For instance, Lieutenant General Gu Junshan, the deposed chief of the PLA’s general logistics department and the campaign’s first victim, embezzled more than 20 billion yuan (US$3 billion) from the army throughout his career, enough to fully equip some 2.1 million infantrymen.

To combat graft, Xi has greatly expanded the powers of four critical PLA organs that he now exercises personal control over.

The Commission for Discipline Inspection (CDI) is the most powerful. As the military’s top investigative body, it has branches in all services and reports directly to the Central Military Commission, which is chaired by Xi.

The CDI’s main task is to investigate and obtain evidence for corruption cases. Besides having permanent representatives at the PLA’s highest stratums, the CDI regularly dispatches investigators to lower echelons to unearth illegal acts.

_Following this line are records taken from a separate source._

Computed values

Crystal & Space group & System & Theory & Remark & Electron effective mass m* [mₑ] & experiment \\
\hline
tetragonal BaO$_{6}$SrZr$_{2}$ & P4/mmm & - & RPBE & - & 0.50 & - \\
WO3 & Cmcm & +3% shear strain between [001] and [100] & DFT-PBE & - & 0.37 & unstrained WO3 (P21/c): electron mass = 0.9 m_e (298 K, approximate value) \\
cubic Al$_{4}$MgO$_{8}$Zn & F$\bar{4}$3m & +1% (111) biaxial strain & DFT-PBE & - & 0.35 & - \\
tetragonal MgO$_{2}$Sn & P4mm & using the CdSnO$_{2}$ cell parameters & vdW-DF2 & - & 0.57 & - \\
NaBaZrBiO6 & P4/nmm & -0.5% uniaxial strain along [110] & DFT-PBE & - & 0.38 & - \\
cubic TiSiO$_{4}$ (titanium orthosilicate) & F$\bar{4}$3m & pressure: 2 GPa & DFT-PBEsol & doubtful & 3.48 & - \\
NaTcO4 & I41/a & at 3 GPa & BLYP & - & 2.54 & - \\
CdZn4S5 & P3m1 & +1% biaxial strain in the (0001) plane & DFT-PBE & - & 0.19 & - \\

While in the short-run the campaign’s aggression has sown fear and anxiety in the military, in the long-run it will benefit Xi and China’s national defense

Working in tandem with the CDI, the PLA’s Political and Legal Affairs Commission (PLAC) oversees the military’s justice system – its courts, procuratorate and prisons – in addition to shouldering certain counterintelligence duties. Previously under the control of the PLA’s General Political Department, the PLAC is now directly commanded by the Central Military Commission. Its work is very secretive and its judicial independence is highly questionable.

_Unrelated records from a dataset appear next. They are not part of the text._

{"compound": "slab model of the tetragonal Hf0.5Zr0.5O2 (101) surface (P42/nmc, free-standing, 5 cation layers)", "system": "2 O replaced (2 F for each) per 45 Å² surface cell per side, layer-by-layer Hf/Zr ordering, indices of the 3.6 × 3.6 × 5.2 Å bulk cell", "method": "r2SCAN+rVV10", "remark": "not checked against measurements", "d_1,2 (cation layers numbered from the higher-E_vac surface) [Å]": 3.033, "d_2,3 (cation layers numbered from the higher-E_vac surface) [Å]": 2.982, "d_3,4 (cation layers numbered from the higher-E_vac surface) [Å]": 2.979, "d_4,5 (cation layers numbered from the higher-E_vac surface) [Å]": 3.018}
{"compound": "isolated Si⁰–Hf⁰ atom pair", "system": "lowest state found, E(AB) − E(A) − E(B)", "method": "scalar-relativistic MP2", "remark": "not checked against measurements; lacks spin-orbit coupling, which matters here", "V(r = 0.9 Å) [eV]": 184.1, "V(r = 1 Å) [eV]": 117.5, "V(r = 1.1 Å) [eV]": 75.11, "V(r = 1.2 Å) [eV]": 47.78, "V(r = 1.3 Å) [eV]": 30.36, "V(r = 1.4 Å) [eV]": 19.11}
{"compound": "O grain-boundary diffusion in the Σ = 11 (113)[1-10] symmetric tilt GB of FCC Rh", "method": "GGA-PBEsol", "remark": "the same calculation in r2SCAN missed its lab check", "[1-10] diffusion activation energy, migration plus any defect formation [eV]": 0.73, "[33-2] diffusion activation energy, migration plus any defect formation [eV]": 1.49, "activation energy in the easiest direction minus the bulk value [eV]": -0.75, "activation energy of the triple product sδD_gb minus that of bulk diffusion (easiest direction) [eV]": -1.46}
{"compound": "the gas-phase reaction C6H5NH2 + Si(OCH3)(OSiH3)3 → Si(OH)(OSiH3)3 + C6H5NHCH3", "system": "second reactant: a molecular model of a methoxy group; surface modeled: silica", "method": "transition-state theory with Eckart tunneling on ωB97M-V//ωB97X-D3(BJ)", "remark": "not checked against measurements", "base-10 logarithm of the limiting high-pressure rate constant k_∞ in cm³ molecule⁻¹ s⁻¹ at 100 °C": -55.0, "base-10 logarithm of the limiting high-pressure rate constant k_∞ in cm³ molecule⁻¹ s⁻¹ at 200 °C": -46.9, "base-10 logarithm of the limiting high-pressure rate constant k_∞ in cm³ molecule⁻¹ s⁻¹ at 300 °C": -41.6, "base-10 logarithm of the limiting high-pressure rate constant k_∞ in cm³ molecule⁻¹ s⁻¹ at 400 °C": -37.8}
{"compound": "a-Al2O3 (7.2 OH/nm²)", "system": "N atom (bonded to 2 C and Si, and to Al of the surface) of intact adsorbed SiH2(NMe2)2, coverage 0.90 × 10¹⁴ cm⁻²", "method": "PBEsol ΔSCF on r2SCAN+rVV10 geometries", "remark": "not checked against measurements; one small patch, and a learned potential made the glass; the surface is metastable, as it has a lower form", "core-level N 1s binding-energy shift (relative to N bonded to 2 C and Si in gaseous SiH2(NMe2)2) [eV]": 0.72}
{"compound": "cyclo[C(CH3)CH2CH2CHCH] adsorbed on Ru(0001)", "method": "rev-vdW-DF2", "closest C(ads)–Ru(surf) contact [Å]": 2.14, "closest H(ads)–Ru(surf) contact [Å]": 1.98, "longest C-C bond length in the adsorbate [Å]": 1.54, "intra-adsorbate C–H bond length [Å]": 1.14}
{"compound": "bare TiN(100) versus amorphous SiO2 with 4.1 OH per nm²", "system": "initial uptake of (1-ethyl-1,4-cyclohexadiene)(ethylbenzene)ruthenium after the inhibitor pyridine (100 Pa; a layer with a one-molecule gap in each cell wherever it stays), precursor at 10 Pa", "method": "transition-state theory on optB88-vdW//r2SCAN+rVV10 (no better than guessing on published processes)", "remark": "r2SCAN+rVV10 missed its lab check on sticking probabilities; first steps on ideal surfaces, not a film's selectivity; one patch of a glass that a learned potential made; the reference surface relaxed to a lower form; the slab has a lower form; this approach missed its lab check on selectivity; uptake on SiO2 is rough; uptake on TiN(100) may be too low", "lg of the uptake rate on TiN(100) relative to that on SiO2, at 150 °C": -47.4}
{"compound": "clean W(110) surface", "system": "surface W atom (bonded to 10 W, and to O of the adsorbate; level with the adsorbate-free surface's top heavy atom; one of 2 alike) beside reacted acetic acid (split into C2H4O (on W) and O (on W)), coverage 0.88 × 10¹⁴ cm⁻²", "method": "r2SCAN on r2SCAN+rVV10 geometries", "remark": "other products may be lower", "Bader effective charge of tungsten in the ground state [e]": 0.33, "q_Bader(W) with the core hole (hole charge included) [e]": -0.23, "CLS_max − CLS_min for W 4f7/2 over like atoms (initial state) [eV]": 0.21}
{"compound": "Al-doped monoclinic HfO2 (P21/c) with 6.25% of cation sites doped, charge-compensating O vacancies on 1.56% of O sites and uncompensated O vacancies on a further 3.12%", "system": "relaxed lattice parameters and positions (zero stress), one Hf30Al2O61 SQS, no configurational averaging", "method": "HSE", "remark": "not checked against measurements", "min(a_pc, b_pc, c_pc) [Å]": 5.120, "intermediate pseudocubic lattice parameter [Å]": 5.134, "longest edge of the pseudocubic cell [Å]": 5.283}
{"compound": "h-BN", "space_group": "P63/mmc", "system": "interstitial Pd", "method": "r2SCAN+rVV10", "nearest-neighbour distance d_NN of Pd (neighbour: N), charge +2 [Å]": 2.35, "nearest-neighbour distance d_NN of Pd (neighbour: N), charge +1 [Å]": 2.15, "nearest-neighbour distance d_NN of Pd (neighbour: B), charge 0 [Å]": 2.16, "nearest-neighbour distance d_NN of Pd (neighbour: B), charge -2 [Å]": 2.15}
{"compound": "gas-phase dissociative ionization e⁻ + PtCp(OH) → Pt(OH)⁺ + Cp + 2 e⁻", "method": "ωB97M-V//ωB97X-D3(BJ)", "remark": "not checked against measurements", "0 K thermochemical limit for the reaction [eV]": 12.35}
{"compound": "isolated Mn⁰–Ba⁰ atom pair", "system": "lowest state found, a positive value means Ba is the positive end of the dipole", "method": "scalar-relativistic r2SCAN", "electric dipole moment μ(r = 2.2 Å) [D]": 5.47, "electric dipole moment μ(r = 2.4 Å) [D]": 5.33, "electric dipole moment μ(r = 2.6 Å) [D]": 5.56}
{"compound": "a free-standing (001) film of 6 cation layers cut from polar orthorhombic (Pca21) ZrO2", "system": "polar axis c, 1×2 cell, with 2 × (OH⁻ added on the positive face and H⁺ added on the negative face), doped with 2 Al for Zr and 1 O vacancy per 53 Å² cell, dopants in the outermost cation layer at the polarization's negative face", "method": "one-shot HSE06 on r2SCAN+rVV10 orbitals and geometries", "remark": "not checked against measurements; includes a lasting rearrangement of the host", "dopant solution energy with corundum Al2O3 and monoclinic ZrO2 as reservoirs [eV per Al]": -0.023}
{"compound": "otherwise clean Si(001)-(2×1) with one subsurface Ge atom directly below the reaction site", "system": "reaction SiH3* → SiH2* + H* (decomposition of an adsorbed fragment; the group's H moves to a surface Si atom that is three or more bonds from its site, and its Si atom bonds to a surface Si atom that is bonded to its site) at the two atoms of one dimer (Si-SiH3 and Si-H), 2.36 nm² supercell", "method": "RPBE//r2SCAN+rVV10", "remark": "r2SCAN+rVV10 missed its lab check on barriers; a bare dimer is flat rather than buckled in some state; a spin crossing wasn't calculated; a structure isn't fully relaxed", "activation barrier [eV]": 1.13}
{"compound": "β-Si3N4", "space_group": "P63/m", "system": "O on N's site next to P on Si's site, charge +1, spin 1/2, on the N site with 3 Si at a mean 1.73 Å, about Cs symmetry, nucleus: O with 2 Si at 1.65 Å, part of the defect, 3.04 Å from the atom with the most spin", "method": "HSE", "remark": "this charge is never the stable one", "isotropic hyperfine parameter a for ¹⁷O [MHz]": 0.55, "A_dip(¹⁷O) (A∥ = A_iso + 2A_dip) [MHz]": -0.13, "eQV_zz/h at the ¹⁷O nucleus [MHz]": -5.53, "quadrupolar asymmetry parameter η_Q": 0.30, "N↑ − N↓ in the atom's Voronoi cell [electrons]": -0.001}
{"compound": "bare p(2x2) Si(100) slab with buckled Si–Si dimers", "system": "band of the rock of CH3 bonded to N (mixed with the rock of CH3 bonded to C; the lower in wavenumber of 2 such; 7 modes per cell) at the reacting site after the step Hf(NEtMe)4 → Hf(NEtMe)3* + NEtMe*, 1.2 nm² surface cell", "method": "rev-vdW-DF2", "remark": "not checked against measurements; the product may have lower forms", "out-of-plane IR intensity per cell [km/mol]": 4.1}
{"compound": "InP (indium phosphide)", "system": "V(In), charge -2, spin 1/2, about C3v symmetry, nucleus: In with 4 P at 2.53 to 2.60 Å, 6.37 Å from the atom with the most spin, mean of 3 alike", "method": "r2SCAN on HSE06 geometries", "N↑ − N↓ in the atom's Voronoi cell [electrons]": 0.006}
{"compound": "hydroxylated m-ZrO2(-111) with 4.5 bridging OH/nm²", "system": "reaction Ru(tmm)(CO)3 → Ru(tmm)(CO)2* + CO (Ru(tmm)(CO)3 = tricarbonyl(trimethylenemethane)ruthenium) at a full inhibitor layer of bis(dimethylamino)dimethylsilane (bound by SiMe2(NMe2)2 + H* → SiC4H12N* + C2H7N; 2.3 per nm²), 1.33 nm² surface unit cell, gas-phase pressure of 10 Pa", "method": "transition-state theory on HSE06-D3(BJ)//r2SCAN+rVV10", "remark": "not checked against measurements; from a constrained structure, not a true saddle; the final products' energy is unknown; the reference layer relaxed to a lower form; with estimated vibrations", "log10 of net reaction events per site per second at 150 °C, disregarding competing reactions": -68.8, "log10 of net reaction events per site per second at 250 °C, disregarding competing reactions": -55.8, "log10 of net reaction events per site per second at 350 °C, disregarding competing reactions": -47.0}
{"compound": "interstitial O at the coincidence interface of B20 CoSi(001) with two sheets of graphene", "system": "one solute atom in 0.77 nm², cells matched 4:15 at the surfaces, in-plane twist 15°, graphene strains 0.8% and -3%", "method": "r2SCAN+rVV10", "remark": "not checked against measurements; an idealized interface, with no sites tried inside the graphene; may not be fully relaxed; the host has moments that may be an artifact; the interface was relaxed in a higher electronic state", "E_seg at the most stable site, relative to a bulk CoSi interstitial site (negative = bound) [eV]": -3.77}
{"compound": "gas-phase dissociation ZrCl(OMe)3⁺ → ZrCl(OMe)2 + OCH3⁺ (rearranged)", "method": "ωB97M-V//ωB97X-D3(BJ)", "remark": "not checked against measurements", "energy change on dissociation at 0 K [eV]": 2.56}
{"compound": "amorphous ternary oxide containing indium and gallium in a mole ratio of 3 to 1", "system": "O atom (bonded to 3 In and 1 Ga; 2.40 Å from the defect) at interstitial H (charge +1; as a hydroxyl; nearest metals Ga at 2.4 Å, In at 2.5 Å, Ga at 2.5 Å, In at 2.6 Å and In at 3.3 Å)", "method": "r²SCAN", "remark": "not checked against measurements; a learned potential made the glass; without the cell's charged background, about 0.2 eV higher per unit of positive charge; with the core hole its sign may differ", "initial-state O 1s core-level shift (CLS) from the mean O binding energy in the defect-free film [eV]": 0.05, "initial-state O 1s core-level binding energy shift relative to the same atom in the defect-free structure [eV]": 0.11}
{"compound": "β-ZrF4(100) slab", "system": "ligand transfer F* + Si(CH3)3(NMe2) → NMe2* + SiF(CH3)3, which hands NMe2 to a top Zr atom (originally bonded to 6 F), 1.54 nm² supercell", "method": "ωB97M-V//r2SCAN+rVV10", "remark": "r2SCAN+rVV10 missed its lab check on barriers; a lower path may exist", "forward activation barrier starting from the adsorbed reactant [eV]": 1.50, "E_TS − E_separated reactants [eV]": -0.26, "backward barrier from the adsorbed product state [eV]": 0.89, "overall barrier including desorption (largest rise from any state to a later one) [eV]": 1.50}
{"compound": "methylated amorphous SiO2 as a model for SiOCH, with 2.8 Si–CH3 nm⁻² and 1.4 OH nm⁻²", "system": "HfCl4 adsorbed on a full inhibitor layer of acetic acid (bound by AcOH + OH* → C2H3O2* + H2O; 0.7 per nm²), 1.45 nm² surface unit cell, gas-phase pressure of 10 Pa", "method": "transition-state theory on HSE06-D3(BJ)//r2SCAN+rVV10", "remark": "not checked against measurements; one patch of a glass that a learned potential made; the slab may have a lower form; with estimated vibrations", "lg θ_eq for molecular adsorption at 250 °C, with no reactions considered": -2.0}
{"compound": "dissociative electron attachment to gas-phase CoBr(CO)3 producing CoBr(CO)2⁻ and CO", "method": "r2SCAN-D4//ωB97X-D3(BJ)", "remark": "not checked against measurements; a ground state's spin is unsure", "0 K thermochemical limit for the reaction [eV]": -0.99}
{"compound": "TiSi2 (titanium disilicide)", "space_group": "No. 70", "system": "(101) slab, axes: 4.8 × 8.3 × 8.5 Å", "method": "RPBE//rev-vdW-DF2", "remark": "not checked against measurements", "surface formation energy [J/m^2]": 1.68}
{"compound": "gas-phase dissociation TiCl3(NMe2) → TiCl2(NMe2) + Cl", "method": "r2SCAN-D4//ωB97X-D3(BJ)", "remark": "not checked against measurements", "ΔE_diss(0 K) [eV]": 4.38}
{"compound": "gas-phase reaction [LiF]2 → 2 LiF", "method": "a collision-limit estimate on r2SCAN-D4//PBE0-D3(BJ)", "remark": "not checked against measurements", "log10(k∞,max/s⁻¹) at 200 °C": -11.0, "log10(k∞,max/s⁻¹) at 300 °C": -6.2, "log10(k∞,max/s⁻¹) at 400 °C": -2.8}
{"compound": "the reaction Al(C2H5)I* → AlI* + C2H5* on Al-terminated γ-TiAl(110)", "method": "rev-vdW-DF2", "remark": "this method puts whole depositions too far uphill", "reaction energy E_rxn, non-interacting separate adsorbates [eV]": 0.34}
{"compound": "the gas-phase dissociative electron attachment e⁻ + TaCl5(py) → TaCl5⁻ + pyridine", "system": "py: pyridine", "method": "B2GP-PLYP-D3(BJ)//ωB97X-D3(BJ)", "remark": "not checked against measurements", "0 K thermochemical limit for the reaction [eV]": -1.05}
{"compound": "amorphous HfO2 with 6.7 OH per nm²", "system": "reaction [C2H3O2]* + Hf(MeCp)2Me(OMe) → Me* + [C2H3O2]Hf(MeCp)2(OMe)* (Hf(MeCp)2Me(OMe) = methoxo(methyl)bis(methylcyclopentadienyl)hafnium) at a full inhibitor layer of acetic acid (bound by AcOH + OH* → C2H3O2* + H2O; 6.7 per nm²), 1.19 nm² cell", "method": "r2SCAN+rVV10", "remark": "not checked against measurements; one patch of a glass that a learned potential made; other bonds change too", "energy of the transition state with respect to the separated reactants [eV]": 1.04, "E_TS − E_IS, with the adsorbed state as initial state (IS) [eV]": 1.92, "adsorbed-product state energy with respect to the isolated reactants [eV]": 0.88}
{"compound": "amorphous InGaZnO_x (In/Ga/Zn molar ratio 2/1/1)", "system": "O atom (neighbours In at 2.08 Å (which has 6 O), In at 2.15 Å (4 O), In at 2.15 Å (5 O), In at 2.57 Å (5 O); 3.49 Å from the defect) at an O vacancy (charge 0; the missing O was bonded to 4 In; nearest metals In at 1.9 Å, In at 2.2 Å, In at 2.6 Å, In at 2.7 Å and Zn at 3.2 Å)", "method": "HSE06 on r2SCAN geometries", "remark": "such values missed their lab check; a learned potential made the glass", "NQCC C_Q for ¹⁷O [MHz]": -2.67, "η_Q": 0.41}
{"compound": "gaseous B(SiH3)", "system": "name: (silyl)boron", "method": "binary-encounter-Bethe (BEB) theory on Hartree-Fock orbitals with an ωB97M-V threshold", "remark": "not checked against measurements; a structure keeps a stray imaginary mode", "electron-impact total ionization cross section (TICS) at 10 eV [Å²]": 0.413, "electron-impact total ionization cross section (TICS) at 12 eV [Å²]": 0.919, "electron-impact total ionization cross section (TICS) at 15 eV [Å²]": 1.79, "electron-impact total ionization cross section (TICS) at 20 eV [Å²]": 3.55, "electron-impact total ionization cross section (TICS) at 30 eV [Å²]": 5.75, "electron-impact total ionization cross section (TICS) at 50 eV [Å²]": 6.99}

The PLA Audit Office (AO), meanwhile, has but one job – to make sure that no one is cooking the books. Falsifying financial statements used to be a major problem in the PLA and, to an extent, remains so today.

From 2012 to 2017, the AO audited some 30,000 PLA work units and the finances of 9,000 plus officers. AO auditors routinely inspect units at random.

This year, the office instituted a remote monitoring system for military bank accounts. Once toothless under the profoundly corrupt general logistics department, Xi has reorganized the AO as an independent auditing agency and fortified its authority with his personal backing.

In order to verify that the CDI, PLAC and AO are doing what they are supposed to, Xi added a fourth organization to the mix, known tersely as the Inspection Team and headed by Xi’s favorite general, Xu Qiliang.

As Xi’s additional eye, the Team has conducted 13 inspection tours since its establishment in December 2013 to assess progress in weeding out corruption in the PLA.

The PLA was long overdue a thorough housecleaning. While in the short-run the campaign’s aggression has sown fear and anxiety in the military, in the long-run it will benefit Xi and China’s national defense by strengthening the unity of command, purifying an army rife with official malfeasance and promoting a new class of capable young officers who owe their allegiance solely to the new sheriff.